Thursday, April 4, 2013
Sometimes we need to hit our challenges first then understand our acceptance. The other day, I was beginning a first time skype with a female teenager across the seas. From hello, how are you, I could sense the denial, or in her words, this will be the biggest waste of time. Skyping for the first time can be a challenge for anyone, regardless of their comfort level, and cultural considerations. I spoke with the family via phone a week ago, but did not get the opportunity to talk to the teenager. The story continues with myself asking questions and searching for a way into this young persons thoughts. After 15 minuets of gathering the collateral information from her perspective, her phone goes off. I politely told her to answer it. She said it was a tweet. I then explained to her that I was not privy to the twitter world, and I was kind of scared of that new type of media outlet. She, laughed out loud, I mean, laughed hard, really hard. I asked her what was so amusing? She replies that your suppose to be this professional and you can skype but you don't tweet, really? I looked at her, moved my office chair up to the monitor, and asked if this was a deal breaker. Then she laughed so hard, that I began to laugh! Now this laugh, was different this time in this writer's opinion. The first laugh was at me, but this one was together. Immediately, I asked her if she ever laughed like this when she was using? She said no way, and that using made her forget about her secrets. We then began to talk, and soon the denial began to work it's way out. A small form of acceptance was taking place, and we both could feel it. It was almost time to end the skype session, and I could hear her father in the background. As I began to thank her for her time, she began to say this. I'm tweeting that I skyped and I feel accepted. Stay in your health, stay in the moment.
Wednesday, April 3, 2013
I can't tell you how many times I have heard addicts and family members state, " I'm waiting for the other shoe to drop". Is that positive energy? How is this type of thinking controlling your thoughts and behavior? If your expectations are that low, then relapse is right around the corner. Try this thought for size, no pun intended! If the shoe is starting to slip, tie the laces tighter. If the shoe does drop, put it back on and continue to work on your self. Positive energy is something self and family members need to believe in. If you focus on the negative and past challenges in your thoughts, how are you going to see the positive when it comes? Self needs positive thoughts to implement positive behavior. Negative thoughts will not help you keep your shoes on! People who struggle with addiction need to understand two primary things: first- let the past go, second- what is the unmet need. The shoe only drops if a person is not willing to work through their past and that unmet need is not fully identified. Self and waiting do not help the addict stay in the moment. Families and waiting do not help the family with their own grief or being able to provide support to the addict. Families of addicts are hurting just as much in some cases.
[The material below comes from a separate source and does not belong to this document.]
["Si", 0.5, 0.8333, 0.1622], ["Si", 0.5, 0.3333, 0.1622], ["Si", 0.6667, 0.6667, 0.1622], ["Si", 0.8333, 0.0, 0.1622], ["Si", 0.6667, 0.1667, 0.1622], ["Si", 0.8333, 0.5, 0.1622], ["Si", 0.0, 0.8333, 0.1622], ["Si", 0.0, 0.3333, 0.1622], ["C", 1.0, 0.5, 0.1756], ["C", 0.1667, 0.8333, 0.1756], ["C", 0.0, 0.0, 0.1756], ["C", 0.1667, 0.3333, 0.1756], ["C", 0.3333, 0.6667, 0.1756], ["C", 0.3333, 0.1667, 0.1756], ["C", 0.5, 0.5, 0.1756], ["C", 0.6667, 0.8333, 0.1756], ["C", 0.5, 1.0, 0.1756], ["C", 0.6667, 0.3333, 0.1756], ["C", 0.8333, 0.6667, 0.1756], ["C", 0.8333, 0.1667, 0.1756], ["Si", 1.0, 0.5, 0.2163], ["Si", 0.1667, 0.8333, 0.2163], ["Si", 0.0, 0.0, 0.2163], ["Si", 0.1667, 0.3333, 0.2163], ["Si", 0.3333, 0.6667, 0.2163], ["Si", 0.3333, 0.1667, 0.2163], ["Si", 0.5, 0.5, 0.2163], ["Si", 0.6667, 0.8333, 0.2163], ["Si", 0.5, 1.0, 0.2163], ["Si", 0.6667, 0.3333, 0.2163], ["Si", 0.8333, 0.6667, 0.2163], ["Si", 0.8333, 0.1667, 0.2163], ["C", 0.1667, 0.6667, 0.2298], ["C", 0.3333, 0.0, 0.2298], ["C", 0.1667, 0.1667, 0.2298], ["C", 0.3333, 0.5, 0.2298], ["C", 0.5, 0.8333, 0.2298], ["C", 0.5, 0.3333, 0.2298], ["C", 0.6667, 0.6667, 0.2298], ["C", 0.8333, 0.0, 0.2298], ["C", 0.6667, 0.1667, 0.2298], ["C", 0.8333, 0.5, 0.2298], ["C", 0.0, 0.8333, 0.2298], ["C", 0.0, 0.3333, 0.2298], ["H", 0.1667, 0.6667, 0.2528], ["H", 0.3333, 0.0, 0.2528], ["H", 0.1667, 0.1667, 0.2528], ["H", 0.3333, 0.5, 0.2528], ["H", 0.5, 0.8333, 0.2528], ["H", 0.5, 0.3333, 0.2528], ["H", 0.6667, 0.6667, 0.2528], ["H", 0.8333, 0.0, 0.2528], ["H", 0.6667, 0.1667, 0.2528], ["H", 0.8333, 0.5, 0.2528], ["H", 0.0, 0.8333, 0.2528], ["H", 0.0, 0.3333, 0.2528], ["O", 0.2214, 0.8496, 0.7849], ["O", 0.162, 0.7179, 0.9049], ["Hf", 0.6955, 0.0588, 0.7469], ["Hf", 0.327, 0.8483, 0.7041], ["O", 0.1961, 0.2832, 0.8058], ["Hf", 0.0532, 0.5211, 0.8849], ["O", 0.1595, 0.3361, 0.9635], ["O", 0.7214, 0.1603, 0.8396], ["O", 0.107, 0.5395, 0.7996], ["O", 0.8631, 0.747, 0.7372], ["N", 0.5851, 0.4415, 0.7964], ["In", 0.8364, 0.3535, 0.6541], ["O", 0.3272, 0.6831, 0.7278], ["O", 0.8496, 0.1773, 0.6241], ["O", 0.3445, 0.1844, 0.6246], ["O", 0.836, 0.1988, 0.9645], ["O", 0.1738, 0.3322, 0.6242], ["O", 0.4996, 0.3345, 0.6723], ["O", 0.4969, 0.0073, 0.9645], ["Hf", 0.2205, 0.4817, 0.827], ["O", 0.9186, 0.6722, 0.7887], ["O", 0.4114, 0.3787, 0.9132], ["O", 0.6217, 0.2047, 0.9176], ["O", 0.3826, 0.4687, 0.8499], ["O", 0.593, 0.7061, 0.9178], ["Hf", 0.9985, 0.1474, 0.649], ["O", 0.6759, 0.6981, 0.6848], ["Hf", 0.8453, 0.876, 0.7054], ["Hf", 0.0402, 0.9834, 0.876], ["In", 0.0707, 0.6966, 0.8232], ["O", 0.4762, 0.8247, 0.682], ["O", 0.0974, 0.1597, 0.9041], ["O", 0.8521, 0.6871, 0.6237], ["Hf", 0.5009, 0.6699, 0.7084], ["In", 0.7168, 0.5859, 0.7637], ["O", 0.0216, 0.3494, 0.6706], ["O", 0.3438, 0.1846, 0.746], ["O", 0.6606, 0.1614, 0.6698], ["In", 0.7421, 0.9813, 0.8216], ["In", 0.5839, 0.9813, 0.9277], ["O", 0.3192, 0.16, 0.9652], ["O", 0.3483, 0.5154, 0.6793], ["O", 0.5266, 0.5495, 0.7399], ["In", 0.3747, 0.7721, 0.8881], ["O", 0.9475, 0.5329, 0.8519], ["Hf", 0.7928, 0.8303, 0.9376], ["Hf", 0.0446, 0.8399, 0.7639], ["O", 0.2409, 0.1559, 0.8636], ["N", 0.9664, 0.0075, 0.962], ["Hf", 0.4167, 0.5617, 0.9358], ["In", 0.2268, 0.5711, 0.7636], ["Hf", 0.0158, 0.7144, 0.9355], ["In", 0.6333, 0.266, 0.8128], ["In", 0.207, 0.0782, 0.7077], ["O", 0.3397, 0.0245, 0.6818], ["In", 0.6368, 0.9609, 0.6536], ["In", 0.5579, 0.593, 0.8226], ["Hf", 0.2639, 0.3412, 0.883], ["O", 0.0139, 0.0559, 0.7269], ["In", 0.1986, 0.5558, 0.6545], ["N", 0.8069, 0.0441, 0.7807], ["Hf", 0.4853, 0.1568, 0.653], ["O", 0.1594, 0.8366, 0.6235], ["O", 0.6086, 0.1544, 0.7739], ["O", 0.9056, 0.0292, 0.8547], ["O", 0.5012, 0.0118, 0.624], ["O", 0.961, 0.8422, 0.9091], ["O", 0.6562, 0.8469, 0.9661], ["O", 0.9842, 0.515, 0.9635], ["O", 0.2722, 0.5269, 0.9029], ["O", 0.8441, 0.216, 0.726], ["O", 0.793, 0.0172, 0.9155], ["Hf", 0.3521, 0.3663, 0.6525], ["O", 0.1968, 0.8987, 0.7317], ["O", 0.381, 0.5663, 0.7937], ["O", 0.8402, 0.02, 0.6753], ["O", 0.1684, 0.2042, 0.6772], ["O", 0.6101, 0.7858, 0.8387], ["O", 0.1647, 0.8319, 0.9645], ["O", 0.6653, 0.3469, 0.9664], ["O", 0.0921, 0.3552, 0.8593], ["O", 0.6759, 0.847, 0.6237], ["O", 0.2428, 0.6553, 0.8524], ["O", 0.8881, 0.531, 0.9114], ["In", 0.0488, 0.28, 0.7115], ["O", 0.8472, 0.5424, 0.6702], ["Hf", 0.0181, 0.7374, 0.6553], ["In", 0.8628, 0.1824, 0.8744], ["N", 0.1716, 0.3598, 0.7487], ["O", 0.0096, 0.5135, 0.6252], ["O", 0.3373, 0.6768, 0.6234], ["O", 0.0786, 0.0103, 0.7851], ["N", 0.9482, 0.3191, 0.9092], ["In", 0.2127, 0.0992, 0.8209], ["Hf", 0.3859, 0.0418, 0.766], ["Hf", 0.8185, 0.3567, 0.9358], ["O", 0.494, 0.4832, 0.9661], ["O", 0.4064, 0.1286, 0.8068], ["O", 0.4767, 0.9789, 0.7347], ["O", 0.0099, 0.878, 0.6812], ["N", 0.5006, 0.5056, 0.625], ["N", 0.8388, 0.6913, 0.9607], ["Hf", 0.996, 0.1805, 0.9388], ["O", 0.6643, 0.3321, 0.6245], ["In", 0.6741, 0.5566, 0.6527], ["O", 0.1589, 0.6989, 0.6782], ["In", 0.0251, 0.1717, 0.7734], ["In", 0.4837, 0.2664, 0.9381], ["In", 0.3717, 0.3766, 0.7681], ["O", 0.0869, 0.887, 0.8434], ["O", 0.3471, 0.6583, 0.964], ["O", 0.0092, 0.0137, 0.6222], ["O", 0.6685, 0.8676, 0.726]]}, "structure_after_r2scan": {"lattice_angstrom": [[9.228, 5.328, 0.0], [-9.228, 5.328, 0.0], [0.0, 0.0, 46.562]], "sites_fractional": [["Si", 0.0044, 0.5025, 0.5894], ["Si", 0.1682, 0.833, 0.5888], ["Si", 0.0028, 0.9989, 0.5871], ["Si", 0.171, 0.3332, 0.5882], ["Si", 0.3359, 0.6672, 0.5892], ["Si", 0.3364, 0.1673, 0.5888], ["Si", 0.5036, 0.5021, 0.5893], ["Si", 0.6691, 0.8337, 0.5891], ["Si", 0.5008, 0.9977, 0.5885], ["Si", 0.6676, 0.3321, 0.5891], ["Si", 0.838, 0.67, 0.5885], ["Si", 0.8369, 0.1661, 0.5883], ["C", 0.1686, 0.6669, 0.5752], ["C", 0.335, 0.0001, 0.5755], ["C", 0.1702, 0.1671, 0.5749], ["C", 0.3352, 0.4999, 0.5752], ["C", 0.5018, 0.8329, 0.5752], ["C", 0.5024, 0.3331, 0.5752], ["C", 0.6701, 0.6676, 0.5754], ["C", 0.8356, 0.0003, 0.5747], ["C", 0.6691, 0.1659, 0.5756], ["C", 0.8354, 0.4997, 0.5761], ["C", 0.0027, 0.8334, 0.5744], ["C", 0.0033, 0.3346, 0.5758], ["Si", 0.167, 0.6667, 0.5348], ["Si", 0.3335, 0.0, 0.5348], ["Si", 0.1678, 0.1671, 0.5344], ["Si", 0.3337, 0.5, 0.5348], ["Si", 0.5002, 0.8332, 0.5348], ["Si", 0.5005, 0.3335, 0.5348], ["Si", 0.6673, 0.6669, 0.5349], ["Si", 0.8334, 0.9999, 0.5345], ["Si", 0.6671, 0.1665, 0.5348], ["Si", 0.8337, 0.4999, 0.535], ["Si", 0.0003, 0.8331, 0.5343], ["Si", 0.0009, 0.3339, 0.5348], ["C", 0.1667, 0.5, 0.5211], ["C", 0.3333, 0.8333, 0.5211], ["C", 0.1667, 1.0, 0.5211], ["C", 0.3333, 0.3333, 0.5211], ["C", 0.5, 0.6667, 0.5211], ["C", 0.5, 0.1667, 0.5211], ["C", 0.6667, 0.5, 0.5211], ["C", 0.8333, 0.8333, 0.5211], ["C", 0.6667, 1.0, 0.5211], ["C", 0.8333, 0.3333, 0.5211], ["C", 0.0, 0.6667, 0.5211], ["C", 0.0, 0.1667, 0.5211], ["Si", 0.1667, 0.5, 0.4804], ["Si", 0.3333, 0.8333, 0.4804], ["Si", 0.1667, 1.0, 0.4804], ["Si", 0.3333, 0.3333, 0.4804], ["Si", 0.5, 0.6667, 0.4804], ["Si", 0.5, 0.1667, 0.4804], ["Si", 0.6667, 0.5, 0.4804], ["Si", 0.8333, 0.8333, 0.4804], ["Si", 0.6667, 1.0, 0.4804], ["Si", 0.8333, 0.3333, 0.4804], ["Si", 0.0, 0.6667, 0.4804], ["Si", 0.0, 0.1667, 0.4804], ["C", 0.1667, 0.6667, 0.4669], ["C", 0.3333, 0.0, 0.4669], ["C", 0.1667, 0.1667, 0.4669], ["C", 0.3333, 0.5, 0.4669], ["C", 0.5, 0.8333, 0.4669], ["C", 0.5, 0.3333, 0.4669], ["C", 0.6667, 0.6667, 0.4669], ["C", 0.8333, 0.0, 0.4669], ["C", 0.6667, 0.1667, 0.4669], ["C", 0.8333, 0.5, 0.4669], ["C", 0.0, 0.8333, 0.4669], ["C", 0.0, 0.3333, 0.4669], ["Si", 0.1667, 0.6667, 0.4263], ["Si", 0.3333, 0.0, 0.4263], ["Si", 0.1667, 0.1667, 0.4263], ["Si", 0.3333, 0.5, 0.4263], ["Si", 0.5, 0.8333, 0.4263], ["Si", 0.5, 0.3333, 0.4263], ["Si", 0.6667, 0.6667, 0.4263], ["Si", 0.8333, 0.0, 0.4263], ["Si", 0.6667, 0.1667, 0.4263], ["Si", 0.8333, 0.5, 0.4263], ["Si", 0.0, 0.8333, 0.4263], ["Si", 0.0, 0.3333, 0.4263], ["C", 1.0, 0.5, 0.4129], ["C", 0.1667, 0.8333, 0.4129], ["C", 0.0, 0.0, 0.4129], ["C", 0.1667, 0.3333, 0.4129], ["C", 0.3333, 0.6667, 0.4129], ["C", 0.3333, 0.1667, 0.4129], ["C", 0.5, 0.5, 0.4129], ["C", 0.6667, 0.8333, 0.4129], ["C", 0.5, 1.0, 0.4129], ["C", 0.6667, 0.3333, 0.4129], ["C", 0.8333, 0.6667, 0.4129], ["C", 0.8333, 0.1667, 0.4129], ["Si", 1.0, 0.5, 0.3722], 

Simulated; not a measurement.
{"formula": "CsRb2PdF5", "space_group": "P4/mbm", "property": "phonon spectrum", "method": {"name": "harmonic phonons by finite displacements in r²SCAN", "program": "The DFT code for the forces and phonopy 4.13 for the interpolation, with our own scripts for the force constants and sums", "known_error": "In our tests of r²SCAN on insulators without moments, the highest optical frequency at Γ, without any longitudinal shift, was typically 1.3% from the measured one (91 crystals) and the entropy at 298 K 1.2% (62), with nine in ten within about 6 and 4%, but one soft polar mode was 30% too low."}, "notes": ["The force constants are from frozen waves at 6 distinct wavevectors, on a superlattice that is at least 12 Å across.", "The LO–TO splitting is from Born charges and ε∞ found by perturbation theory with r²SCAN.", "The optical frequencies at Γ are without the shift of the longitudinal modes.", "The sums over the modes are given whether or not the crystal survives to each temperature, and leave out anharmonicity and thermal expansion.", "An instability between the calculated wavevectors could be missed, as could a weak one to a uniform strain.", "The Debye temperature is that of a Debye spectrum with the same mean frequency, and can lie far from the usual one, which rests on the sound waves.", "The dispersion's lines are in the reciprocal axes of the conventional cell, and run from Γ up to the wave that doubles the primitive cell. A point with * is interpolated, which is least sure for the lowest branches, and can make a real mode imaginary. At ζ = 0 the longitudinal modes have their shift for that direction.", "The remaining notes are on the crystal's structure and ground state.", "In our tests on compounds of Rh, Ir, Pd, Pt or Au with oxygen or a halogen, the gap in r²SCAN was typically 30 to 50% narrower than HSE06's, which may itself be too wide."], "values": {"has_imaginary_modes": false, "highest_frequency_cm-1": 564, "optical_frequencies_at_gamma_cm-1": [38, 42, 51, 51, 60, 60, 71, 77, 77, 77, 79, 79, 80, 85, 85, 86, 88, 89, 89, 95, 102, 107, 107, 108, 108, 108, 120, 123, 131, 178, 178, 183, 188, 196, 196, 226, 229, 233, 233, 241, 241, 247, 247, 473, 473, 522, 523, 526, 527, 536, 536], "highest_longitudinal_frequency_at_gamma_cm-1": 564, "frequencies_at_zone_boundary_cm-1": {"X": [35, 35, 37, 37, 44, 44, 55, 55, 65, 65, 68, 68, 75, 75, 82, 82, 85, 85, 88, 88, 93, 93, 98, 98, 107, 107, 111, 111, 115, 115, 122, 122, 186, 186, 187, 187, 200, 200, 230, 230, 238, 238, 241, 241, 250, 250, 473, 473, 522, 522, 526, 526, 546, 546], "M": [37, 37, 45, 45, 50, 50, 52, 52, 53, 53, 63, 63, 72, 72, 79, 79, 87, 87, 97, 97, 97, 97, 103, 103, 106, 106, 107, 107, 109, 109, 115, 115, 180, 180, 186, 186, 203, 203, 235, 235, 240, 240, 241, 241, 250, 250, 473, 473, 523, 523, 526, 526, 542, 542], "Z": [39, 44, 44, 45, 45, 52, 52, 52, 55, 55, 67, 67, 74, 79, 79, 83, 84, 86, 86, 95, 98, 100, 100, 102, 103, 103, 115, 115, 115, 129, 148, 158, 179, 179, 184, 186, 207, 207, 217, 224, 224, 236, 244, 244, 244, 250, 480, 480, 521, 522, 527, 527, 528, 564], "A": [41, 41, 44, 44, 52, 52, 55, 55, 71, 71, 72, 72, 74, 74, 74, 74, 86, 86, 98, 98, 98, 98, 100, 100, 103, 103, 114, 114, 126, 126, 130, 130, 171, 171, 193, 193, 204, 204, 216, 216, 230, 230, 248, 248, 251, 251, 480, 480, 520, 520, 530, 530, 540, 540], "R": [41, 41, 47, 47, 49, 49, 58, 58, 61, 61, 68, 68, 70, 70, 86, 86, 88, 88, 90, 90, 95, 95, 102, 102, 104, 104, 115, 115, 121, 121, 142, 142, 183, 183, 191, 191, 200, 200, 218, 218, 228, 228, 247, 247, 248, 248, 480, 480, 520, 520, 530, 530, 542, 542]}, "dispersion_cm-1": {"(ζ, 0, 0)": {"ζ = 0": [0, 0, 0, 38, 42, 51, 52, 60, 62, 71, 77, 77, 77, 79, 80, 81, 85, 86, 88, 88, 89, 89, 95, 103, 107, 107, 108, 108, 120, 120, 123, 131, 178, 183, 188, 190, 196, 214, 226, 229, 233, 239, 241, 241, 247, 253, 473, 473, 522, 523, 526, 527, 536, 555], "ζ = 1/4*": [19, 20, 33, 38, 41, 48, 54, 60, 61, 64, 71, 76, 77, 77, 77, 84, 84, 87, 88, 88, 88, 97, 98, 102, 105, 105, 108, 108, 118, 121, 122, 126, 181, 184, 188, 190, 198, 207, 227, 231, 236, 239, 241, 241, 247, 252, 473, 473, 522, 522, 526, 527, 539, 552], "ζ = 1/2": [35, 35, 37, 37, 44, 44, 55, 55, 65, 65, 68, 68, 75, 75, 82, 82, 85, 85, 88, 88, 93, 93, 98, 98, 107, 107, 111, 111, 115, 115, 122, 122, 186, 186, 187, 187, 200, 200, 230, 230, 238, 238, 241, 241, 250, 250, 473, 473, 522, 522, 526, 526, 546, 546]}, "(ζ, ζ, 0)": {"ζ = 0": [0, 0, 0, 38, 42, 51, 52, 60, 62, 71, 77, 77, 77, 79, 80, 81, 85, 86, 88, 88, 89, 89, 95, 103, 107, 107, 108, 108, 120, 120, 123, 131, 178, 183, 188, 190, 196, 214, 226, 229, 233, 239, 241, 241, 247, 253, 473, 473, 522, 523, 526, 527, 536, 555], "ζ = 1/4*": [26, 26, 37, 41, 45, 48, 54, 58, 61, 61, 66, 70, 72, 72, 79, 82, 88, 88, 89, 92, 93, 99, 99, 101, 106, 107, 107, 109, 111, 115, 121, 122, 179, 185, 187, 189, 198, 207, 228, 235, 235, 240, 241, 241, 248, 252, 473, 473, 522, 523, 526, 526, 539, 550], "ζ = 1/2": [37, 37, 45, 45, 50, 50, 52, 52, 53, 53, 63, 63, 72, 72, 79, 79, 87, 87, 97, 97, 97, 97, 103, 103, 106, 106, 107, 107, 109, 109, 115, 115, 180, 180, 186, 186, 203, 203, 235, 235, 240, 240, 241, 241, 250, 250, 473, 473, 523, 523, 526, 526, 542, 542]}, "(0, 0, ζ)": {"ζ = 0": [0, 0, 0, 38, 51, 51, 60, 60, 64, 71, 77, 77, 77, 79, 79, 80, 85, 85, 86, 89, 89, 93, 95, 103, 107, 107, 108, 108, 108, 123, 131, 166, 178, 178, 183, 188, 196, 196, 226, 229, 233, 233, 241, 246, 247, 247, 473, 473, 522, 523, 526, 536, 536, 564], "ζ = 1/4*": [23, 23, 39, 39, 52, 52, 56, 56, 64, 64, 69, 72, 72, 73, 78, 78, 84, 93, 93, 95, 95, 95, 98, 98, 100, 100, 114, 114, 114, 126, 144, 157, 178, 178, 183, 187, 201, 201, 221, 229, 229, 232, 245, 245, 245, 246, 476, 476, 522, 522, 527, 532, 532, 564], "ζ = 1/2": [39, 44, 44, 45, 45, 52, 52, 52, 55, 55, 67, 67, 74, 79, 79, 83, 84, 86, 86, 95, 98, 100, 100, 102, 103, 103, 115, 115, 115, 129, 148, 158, 179, 179, 184, 186, 207, 207, 217, 224, 224, 236, 244, 244, 244, 250, 480, 480, 521, 522, 527, 527, 528, 564]}}, "density_of_states": {"bin_width_cm-1": 40, "percent_of_modes": [4, 23, 27, 5, 9, 10, 7, 0, 0, 0, 0, 3, 1, 10, 0]}, "mean_frequency_cm-1": 181, "mean_frequency_by_element_cm-1": {"Cs": 53, "Rb": 91, "Pd": 188, "F": 242}, "debye_temperature_of_the_mean_frequency_K": 348, "widest_gap_cm-1": 220, "branch_groups": [{"branches": 46, "range_cm-1": [0, 253], "kinetic_energy_percent": {"F": 50, "Rb": 26, "Cs": 13, "Pd": 11}}, {"branches": 2, "range_cm-1": [473, 480], "kinetic_energy_percent": {"F": 100}}, {"branches": 6, "range_cm-1": [519, 564], "kinetic_energy_percent": {"F": 82, "Pd": 18}}], "zero_point_energy_meV_per_atom": 33.7, "vibrational_free_energy_meV_per_atom": {"50 K": 33, "100 K": 27, "200 K": 3, "298 K": -30, "600 K": -176, "1000 K": -427}, "vibrational_entropy_J_per_K_mol_atoms": {"50 K": 6.4, "100 K": 15.6, "200 K": 28.6, "298 K": 37.3, "600 K": 53.9, "1000 K": 66.4}, "isochoric_heat_capacity_J_per_K_mol_atoms": {"50 K": 10.0, "100 K": 16.2, "200 K": 20.9, "298 K": 22.7, "600 K": 24.3, "1000 K": 24.7}, "isochoric_specific_heat_at_298_K_J_per_g_K": 0.405, "mean_on_site_force_constant_N_per_m": {"Cs": 25, "Rb": 47, "Pd": 413, "F": 94}, "rms_displacement_along_one_axis_at_298_K_Å": {"Cs": 0.161, "Rb": 0.13, "Pd": 0.112, "F": 0.167}, "rms_displacement_along_one_axis_at_0_K_Å": {"Cs": 0.051, "Rb": 0.05, "Pd": 0.041, "F": 0.077}, "rms_displacement_by_axis_at_298_K_Å": {"Cs": {"c": 0.182, "perpendicular to c": 0.149}, "Rb": {"c": 0.135, "perpendicular to c": 0.127}, "Pd": {"c": 0.106, "perpendicular to c": 0.115}, "F": {"c": 0.17, "perpendicular to c": 0.165}}}, "structure": {"cell": {"a": 7.552, "c": 6.399}, "sites": [["Cs", "2a", 0, 0, 0], ["Rb", "4h", 0.1749, 0.6749, 0.5], ["Pd", "2d", 0, 0.5, 0], ["F", "2b", 0, 0, 0.5], ["F", "8k", 0.3697, 0.8697, 0.2163]], "relaxed_in": "r²SCAN", "starting_structure": "a calculated one from the Materials Project"}, "ground_state": {"method": "r²SCAN", "program": "dft", "energy_above_hull_meV_per_atom": 0, "magnetic_order": "none"}, "notes_on_the_results": {"notes": ["The zone's boundary is listed only where a wave doubles the cell. The softest mode there has 76% of its kinetic energy on Cs and 13% on Rb, and moves the atoms mostly along c. Cs moves furthest."]}, "run_times": {"this_property": ["r²SCAN single point (18 atoms, 64 k-points): 21 s on 4 vCPUs (AMD EPYC).", "r²SCAN single point, 42 runs: from 13 s (18 atoms, 64 k-points) to 39 s (36 atoms, 32 k-points) on 16 vCPUs (AMD EPYC), summing to 18 min.", "r²SCAN DFPT permittivity and Born charges with their ground state (18 atoms, 48 k-points, further k-points of its own for the field's response): 22 s on 16 vCPUs (AMD EPYC).", "phonopy, phonon spectrum and thermal properties from given force constants (18 atoms): 2 s on 4 vCPUs (AMD EPYC).", "phonopy, phonon density of states from given force constants (18 atoms): 2 s on 4 vCPUs (AMD EPYC).", "phonopy, phonon dispersion from given force constants (18 atoms): 2 s on 4 vCPUs (AMD EPYC).", "Together these used 5.0 vCPU-hours."]}}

Everyone needs to keep their shoes on, and pull the strings tighter if needed. Yes, sometimes the shoes will drop, but don't make it bigger, take the time time to put it back on your foot and move forward. Positive energy works with both shoes on regardless of what you will encounter. It's not worth the energy to always be thinking that something bad is going to happen. One thought at a time. Stay in your health, stay in the moment.